Mark mentions the review from SFX which sums it up all right:
"After giving an entire generation of kids a phobia of statues with last-year’s Hugo-nominated Blink, Who showrunner elect Steven Moffat has now guaranteed they’ll also be sleeping with the lights on. The 'count the shadows' theme has the same elegant simplicity as Blink’s 'don’t look away', and Moffat once again shows he’s a master at mining maximum chill power from an unseen enemy. The Vashta Nerada may be faceless 'piranhas of the air' (aside from when they possess a spacesuit-clad skeleton), but no monster created courtesy of special effects could ever be as creepy as those which Moffat implants in your mind. To say they live in shadows all over the galaxy, even on Earth, might seem a little cruel to this planet’s more impressionable kids, but isn’t that what Doctor Who’s supposed to be about? The intriguing parallel plotline about the nameless little girl telling her psychiatrist Dr Moon (Colin Salmon) about the library in her head - or perhaps, as is hinted in the closing scenes, her world is fiction and the library reality - only serves to emphasise the episode’s claims to being the best of the series so far."My official verdict will have to wait for the second half of the story next week, but it's a fair bet that Moffat has outdone himself with this one.
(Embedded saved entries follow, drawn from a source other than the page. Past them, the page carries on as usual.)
Ir 0 31.377 13.221
Ir 2.032 14.3 13.373
Si 2.032 32.598 13.356
Er 0 16.5 13.617
Si 2.032 34.981 13.62
Ir 0 36.24 13.76
Er 2.032 1.761 14.028
Si 0 19.632 13.964
Ir 2.032 21.012 14.117
Ir 0 4.207 14.299
Si 2.032 5.469 14.439
Er 0 23.402 14.382
Si 2.032 7.945 14.713
Ir 2.032 25.883 14.657
Si 0 27.142 14.796
Ir 0 9.204 14.853
Er 2.032 11.678 15.127
Si 0 29.892 15.101
Ir 2.032 31.153 15.241
Ir 0 14.076 15.393
Si 2.032 15.455 15.546
Er 0 33.603 15.512
Ir 2.032 36.017 15.78
Er 2.032 20.083 7.583
Si 0 1.334 7.756
Ir 2.032 0.252 7.893
Si 0 3.811 7.981
Si 2.032 22.95 8.009
Ir 0 21.789 8.217
Si 2.032 25.479 8.282
Ir 2.032 4.854 8.363
Ca 0 7.436 8.43
Sr 2.032 29.192 8.624
Si 0 11.089 8.744
Ir 0 26.483 8.704
Ir 2.032 9.991 8.921
Si 0 13.667 8.974
Si 2.032 33 9.218
Ir 0 31.882 9.321
Er 0 16.663 9.351
Ir 2.032 14.702 9.453
Si 2.032 35.46 9.523
Ir 0 36.698 9.76
Er 2.032 2.265 9.869
Si 0 20.08 9.932
Ir 2.032 21.457 10.103
Ir 0 4.721 10.296
Er 0 23.912 10.282
Si 2.032 5.956 10.421
Ir 2.032 26.366 10.631
Si 2.032 8.422 10.669
Ir 0 9.663 10.817
Si 0 27.62 10.753
Er 2.032 12.141 11.006
Si 0 30.294 11.047
Ir 2.032 31.549 11.215
Ir 0 14.544 11.378
Si 0 0.344 15.902
Er 2.032 18.633 15.991
Si 0 2.724 16.114
Ir 0 20.829 16.075
Ir 2.032 3.908 16.302
Si 2.032 22.023 16.263
Si 2.032 24.387 16.441
Ir 0 25.562 16.673
Ca 0 6.411 16.935
Ir 2.032 9.009 16.863
Si 0 10.211 16.956
Si 0 12.564 17.228
Ir 0 31.05 17.254
Si 2.032 32.251 17.336
Ir 2.032 13.833 17.372
Sr 2.032 28.189 17.445
Ir 0 35.757 17.726
Er 0 15.855 17.806
Si 2.032 34.723 17.919
Er 2.032 1.328 18.131
Ir 2.032 20.513 18.058
Si 0 19.396 18.224
Ir 0 3.536 18.267
Er 0 22.837 18.523
Ir 2.032 25.018 18.634
Si 2.032 4.385 18.829
Ir 0 8.877 18.842
Si 2.032 7.934 19.208
Er 2.032 11.052 19.243
Si 0 25.805 19.225
Ir 2.032 30.929 19.255
Ir 0 13.482 19.364
Er 0 32.956 19.429
Si 0 30.023 19.687
Si 2.032 13.997 20.086

A (101) slab (3 Ca, 18 Er, 42 Ir, 42 Si and 3 Sr atoms), relaxed in r2SCAN with the first 40 atoms held:
108
Lattice="4.0646 0 0 0 36.9009 0 0 0 27.3232" pbc="T T F"
Ca 0 6.929 11.463
Ir 0 26.107 11.544
Ir 2.032 9.428 11.74
Sr 2.032 28.741 11.835
Si 0 10.652 11.876
Si 0 13.031 12.139
Ir 0 31.377 12.128
Ir 2.032 14.3 12.28
Si 2.032 32.598 12.263
Er 0 16.5 12.524
Si 2.032 34.981 12.527
Ir 0 36.24 12.667
Er 2.032 1.761 12.935
Si 0 19.632 12.871
Ir 2.032 21.012 13.024
Ir 0 4.207 13.206
Si 2.032 5.469 13.346
Er 0 23.402 13.289
Si 2.032 7.945 13.62
Ir 2.032 25.883 13.563
Si 0 27.142 13.703
Ir 0 9.204 13.76
Er 2.032 11.678 14.034
Si 0 29.892 14.008
Ir 2.032 31.153 14.147
Ir 0 14.076 14.3
Er 0 33.603 14.419
Si 2.032 15.455 14.453
Ir 2.032 36.017 14.686
Si 0 0.375 14.826
Er 2.032 18.589 14.8
Ir 0 20.789 15.044
Si 0 2.759 15.09
Ir 2.032 3.983 15.226
Si 2.032 22.059 15.184
Si 2.032 24.437 15.448
Ca 0 6.481 15.503
Ir 0 25.659 15.583
Ir 2.032 8.98 15.78
Sr 2.032 28.293 15.875
Si 0 11.216 7.716
Sr 2.032 29.381 7.766
Ir 2.032 10.157 7.9
Si 0 13.733 7.9
Si 2.032 33.148 8.015
Ir 0 32.046 8.172
Er 0 16.678 8.275
Si 2.032 35.74 8.26
Ir 2.032 14.784 8.384
Si 0 20.478 8.63
Ir 0 36.742 8.74
Er 2.032 2.166 8.953
Si 2.032 5.825 9.146
Ir 2.032 21.498 9.065
Ir 0 4.674 9.265
Er 0 23.89 9.259
Si 0 27.222 9.258
Si 2.032 8.42 9.505
Ir 2.032 26.223 9.542
Ir 0 9.673 9.732
Er 2.032 12.158 9.91
Si 0 30.49 9.92
Ir 2.032 31.699 10.089
Er 0 34.15 10.24
Ir 0 14.581 10.3
Si 2.032 15.947 10.458
Er 2.032 19.157 10.631
Ir 2.032 36.51 10.687
Si 0 0.831 10.832
Si 0 3.209 11.066
Ir 0 21.286 11.075
Ir 2.032 4.4 11.204
Si 2.032 22.515 11.164
Si 2.032 24.89 11.441
Si 0 10.174 15.928
Si 0 12.563 16.148
Ir 0 31.016 16.146
Ir 2.032 13.792 16.241
Si 2.032 32.2 16.239
Si 2.032 34.557 16.553
Er 0 15.923 16.675
Ir 0 35.777 16.681
Si 0 19.137 16.855
Ir 2.032 20.503 17.029
Er 2.032 1.27 17.1
Ir 0 3.76 17.231
Si 2.032 5.01 17.393
Er 0 22.899 17.408
Ir 2.032 25.334 17.619
Ir 0 8.666 17.743
Si 2.032 7.582 17.833
Si 0 26.526 17.852
Er 2.032 11.31 18.009
Ir 2.032 30.874 18.125
Ir 0 13.572 18.252
Si 0 29.872 18.411
Er 0 33.042 18.459
Ir 2.032 35.604 18.625
Si 2.032 14.568 18.713
Ir 0 20.27 18.941
Er 2.032 18.385 19.041
Si 0 36.655 19.035
Ir 2.032 3.419 19.134
Si 0 2.313 19.3
Ca 0 5.815 19.487
Si 2.032 21.298 19.46
Ir 0 24.834 19.469
Si 2.032 23.785 19.653

A (103) slab (3 Ca, 18 Er, 42 Ir, 42 Si and 3 Sr atoms), relaxed in r2SCAN with the first 44 atoms held:
108
Lattice="4.0646 0 0 0 38.6503 0 0 0 27.979" pbc="T T F"
Ir 2.032 25.139 11.779
Si 2.032 6.303 11.942
Si 2.032 31.977 11.911
Ir 2.032 12.798 11.96
Ir 0 19.848 12.162
Si 0 26.341 12.179
Si 0 0.924 12.295
Ir 0 7.505 12.342
Si 2.032 21.06 12.565
Ir 2.032 2.093 12.684
Er 0 14.898 12.658
Si 2.032 34.253 12.668
Er 2.032 9.867 13.127
Si 0 28.966 13.052
Ir 0 35.455 13.067
Si 2.032 23.331 13.32
Ca 0 4.478 13.477
Ir 2.032 30.17 13.452
Si 0 17.889 13.652
Ir 0 24.498 13.708
Er 2.032 37.767 13.836
Ir 0 12.157 13.888
Ir 2.032 19.207 14.09
Er 0 32.509 14.23
Ir 2.032 6.864 14.27
Si 2.032 13.474 14.326
Sr 2.032 27.013 14.544
Ir 0 1.452 14.612
Si 0 8.033 14.659
Er 0 21.488 14.849
Si 2.032 2.657 15.013
Ir 2.032 34.814 14.996
Er 2.032 16.466 15.321
Si 0 10.304 15.414
Ir 0 29.529 15.381
Si 0 36.017 15.396
Ir 2.032 23.856 15.636
Si 2.032 5.02 15.799
Relaxed surfaces of AlTaO4 (P42/n)

Miller indices refer to the conventional cell with roughly a = 10.1 Å, c = 5.9 Å. A slab's termination, or an adsorbate's site, needn't be the most stable one. Unless it was free, the lattice is the bulk crystal's, which may come from another functional.

A (100) slab (8 Al, 32 O and 8 Ta atoms), relaxed in r2SCAN:
48
Lattice="5.8887 0 0 0 10.2102 0 0 0 26.0119" pbc="T T F"
O 0.716 9.576 7.518
O 3.672 9.585 7.533
O 2.196 7.229 8.083
Al 2.193 9.002 8.169
O 5.137 7.091 8.473
Ta 5.141 8.95 8.454
O 3.72 4.673 8.726
O 0.7 4.679 8.764
Ta 2.216 5.667 9.027
Al 5.147 5.523 9.232
O 2.183 9.319 9.894
O 5.153 9.444 10.196
O 2.244 6.075 10.875
O 5.131 5.906 10.965
Ta 2.277 9.521 11.72
Al 5.144 9.461 12.019
O 0.753 0.446 12.118
O 3.696 0.496 12.052
O 0.686 8.145 12.112
O 3.665 8.088 12.091
Al 3.684 6.247 12.227
Ta 0.714 6.3 12.335
O 0.773 4.123 12.525
O 3.652 4.197 12.586
O 2.236 6.013 13.426
O 5.116 6.087 13.487
Ta 5.174 3.911 13.677
Al 2.205 3.963 13.785
O 2.224 2.122 13.921
O 5.203 2.065 13.9
O 5.136 9.764 13.894
Al 0.745 0.749 13.992
O 2.193 9.714 13.96
Ta 3.611 0.689 14.292
O 0.757 4.304 15.047
O 3.645 4.136 15.137
O 0.735 0.766 15.816
O 3.706 0.891 16.118
Al 0.742 4.687 16.78
Ta 3.673 4.543 16.985
O 5.189 5.531 17.248
O 2.169 5.537 17.286
O 0.751 3.119 17.539
Ta 0.747 1.26 17.558
Al 3.696 1.208 17.843
O 3.693 2.982 17.929
O 2.216 0.625 18.479
O 5.173 0.635 18.494

A (111) slab (24 Al, 96 O and 24 Ta atoms), relaxed in r2SCAN with the first 62 atoms held:
144
Lattice="11.7867 0 0 2.9421 11.4136 0 0 0 29.3171" pbc="T T F"
Al 12.715 6.961 11.695
Al 10.131 10.743 11.919
O 2.969 1.184 12.013
O 7.379 6.897 12.029
Al 13.668 10.368 12.11
O 5.459 2.337 12.37
O 12.12 5.262 12.354
O 2.627 6.166 12.4
O 9.288 9.091 12.384
Al 1.079 1.06 12.644
O 7.368 4.531 12.724
O 11.778 10.244 12.74
Al 4.616 0.685 12.835
Al 2.032 4.466 13.059
O 11.072 0.625 13.16
O 9.519 6.326 13.181
Ta 5.598 4.009 13.279
O 12.138 7.513 13.433
O 6.915 10.393 13.425
O 1.144 2.744 13.536
O 9.262 11.308 13.531
Al 7.709 6.197 13.784
O 14.042 9.608 13.828
O 3.686 3.973 13.869
Ta 11.173 5.77 13.953
O 1.469 0.088 14.244
O 5.897 5.843 14.295
Ta 8.694 9.626 14.281
Ta 12.264 9.175 14.361
O 10.568 4.09 14.619
O 4.024 1.261 14.652
O 13.024 5.058 14.698
O 7.781 7.887 14.665
O 5.908 3.305 15.022
Ta 6.053 10.936 15.036
Ta 14.269 11.386 14.956
O 10.336 9.059 15.073
Ta 12.419 3.378 15.364
O 8.119 5.175 15.448
Al 4.096 2.951 15.533
O 12.492 10.954 15.489
O 10.661 6.404 15.781
O 5.485 9.254 15.786
O 11.453 1.635 15.884
O 7.832 10.169 15.892
Ta 6.207 5.138 16.038
O 2.286 2.822 16.136
O 12.52 8.523 16.157
Al 9.773 4.682 16.258
Al 7.189 8.463 16.482
O 4.437 4.617 16.593
O 2.969 10.318 16.577
Al 10.726 8.088 16.673
O 2.517 0.057 16.934
O 9.178 2.982 16.917
O 6.346 6.811 16.947
O 11.471 3.886 16.964
Al 12.866 10.194 17.207
O 4.426 2.251 17.288
O 8.836 7.964 17.304
Al 4.616 9.819 17.399
Al 10.877 2.187 17.622
O 5.897 3.207 7.645
O 8.294 4.772 7.722
O 3.328 7.479 7.801
O 9.933 7.316 7.912
O 6.526 7.025 8.206
Al 7.518 3.277 8.303
Al 4.383 3.498 8.394
Ta 8.351 6.482 8.406
Al 4.809 6.851 8.505
O 12.321 8.506 8.495
O 8.852 2.004 8.561
O 2.629 3.104 8.572
O 3.071 9.912 8.879
O 6.744 0.865 8.992
O 4.33 5.172 8.961
Ta 2.202 8.171 9.163
Al 10.694 8.389 9.246
O 2.222 0.503 9.307
Ta 8.652 0.482 9.652
O 8.787 8.303 9.778
O 4.46 2.382 9.87
O 1.784 6.425 10.047
O 10.806 10.122 10.007
Ta 3.55 11.322 9.969
O 7.031 3.533 10.113
O 8.512 5.762 10.183
O 4.267 7.408 10.164
Ta 2.475 2.277 10.261
O 10.385 0.05 10.424
Ta 6.097 1.728 10.472
Ta 3.549 5.779 10.818
O 11.004 7.359 10.829
O 0.678 1.784 10.892
Al 7.094 5.109 11.09
O 13.533 8.703 11.168
O 5.534 0.079 11.278
O 7.949 1.039 11.292
O 2.609 3.944 11.286
Ta 9.087 7.467 11.4
O 5.262 5.108 11.541
O 3.745 10.678 11.684
O 11.002 9.883 17.633
O 6.543 4.04 17.777
Ta 2.718 1.681 17.917
O 9.197 5.204 18.031
O 3.856 8.109 18.025
O 6.272 9.069 18.039
O 10.059 0.445 18.149
O -4.645 1.179 38.812
Ta -3.45 2.645 39.438
Ta -9.07 9.733 39.439
O -6.846 2.619 39.456
O -0.063 2.608 39.466
Sr -9.435 2.663 39.465
Sr -3.081 9.713 39.467
O -5.67 9.757 39.457
O -0.482 9.769 39.467
O -10.667 0.546 40.118
O -2.401 1.167 40.123
O -6.361 4.842 40.244
O -6.155 7.535 40.245
O -2.303 3.946 40.425
O -10.214 8.432 40.425
Ta -0.55 0.854 40.503
Ta -0.414 4.277 40.633
Ta -0.132 8.098 40.633
O -0.273 6.188 40.91
O -4.528 2.806 41.074
O -10.497 4.187 41.068
O -2.02 8.188 41.069
O -7.991 9.575 41.077
O -6.534 0.854 41.205
Ta -6.357 2.744 41.562
Ta -6.159 9.602 41.552
O -8.267 3.041 41.724
Ta -6.26 6.177 41.673
O -4.245 9.335 41.724
O -0.479 2.182 41.948
O -8.21 5.854 41.901
O -4.307 6.515 41.893
O -0.065 10.186 41.945
Ta -9.27 4.436 42.596
Sr -3.398 4.402 42.601
O -0.782 4.446 42.641
Ta -3.25 7.93 42.592
O 0.238 7.925 42.641
Sr -9.12 7.968 42.596
O -5.91 4.52 42.704
O -6.604 7.855 42.692
O -5.944 2.051 43.338
O -6.556 10.314 43.333
O -10.394 5.837 43.387
O -2.122 6.537 43.386
O -10.424 3.05 43.642
O -2.094 9.32 43.64
Ta -0.275 2.937 43.837
Ta -0.272 9.434 43.834
Ta -0.273 6.184 43.871
O -8.179 4.209 44.225
O -4.341 8.156 44.223
O -0.549 0.854 44.304
O -2.379 2.854 44.293
O -10.135 9.513 44.291
Ta -6.53 0.844 44.713
O -6.27 6.188 44.906
O -0.374 4.682 44.985
O -0.176 7.687 44.985
O -8.619 0.693 45.248
O -4.441 0.998 45.247
Ta -6.624 4.372 45.35
Ta -5.891 7.996 45.354
Ta -3.456 2.451 45.706
Ta -9.061 9.914 45.707
O -6.881 2.38 45.79
O -4.606 3.891 45.799
O -7.908 8.478 45.808
O -5.633 9.983 45.803
O -11.727 2.494 45.873
O -0.789 9.879 45.867
Sr -9.364 3.038 45.988
Sr -3.145 9.314 45.986
Ta -0.549 0.853 46.286
O -7.592 4.666 46.797
O -4.92 7.691 46.796
O -10.873 0.035 46.986
O -2.198 1.67 46.989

Silence in the Library/Forest of the Dead will definitely surpass The Empty Child/The Doctor Dances (season one), probably beat The Girl in the Fireplace (season two), and may even oust Blink (season three) as my all-time favorite. Moffat just keeps getting better.
4 Comments:
Spot on, Loren. I feel like I want to reduce all my ratings for previous episodes in the series now just to express how much I enjoyed this one. I agree too that I expect it to turn out even better than The Empty Child / The Doctor Dances and Girl in the Fireplace. It may equal Blink; surely it couldn't oust it?!
My new favourite review is http://www.behindthesofa.org.uk/2008/06/darkness-falls.html
(but read it all!)
Hi Mark,
At the very least, you should reduce your 4 1/2 for Partners in Crime -- a criminally high rating for the season opener, even allowing for your fluffy tastes. :)
But here's how the fans at Outpost Gallifrey feel to date about the season. Between 3000-4000 fans assigned each story a rating between 1-5. The first number is the percentage of voters who gave a perfect 5, the second a close 4, and the third is the total pecentage of 4 or 5 star votes.
No suprise, Moffat's masterpiece perches at the top (where I'm sure it will remain after the second part next week), while Davies' appalling season opener sits right at the bottom where it belongs (only 15% said 5 stars).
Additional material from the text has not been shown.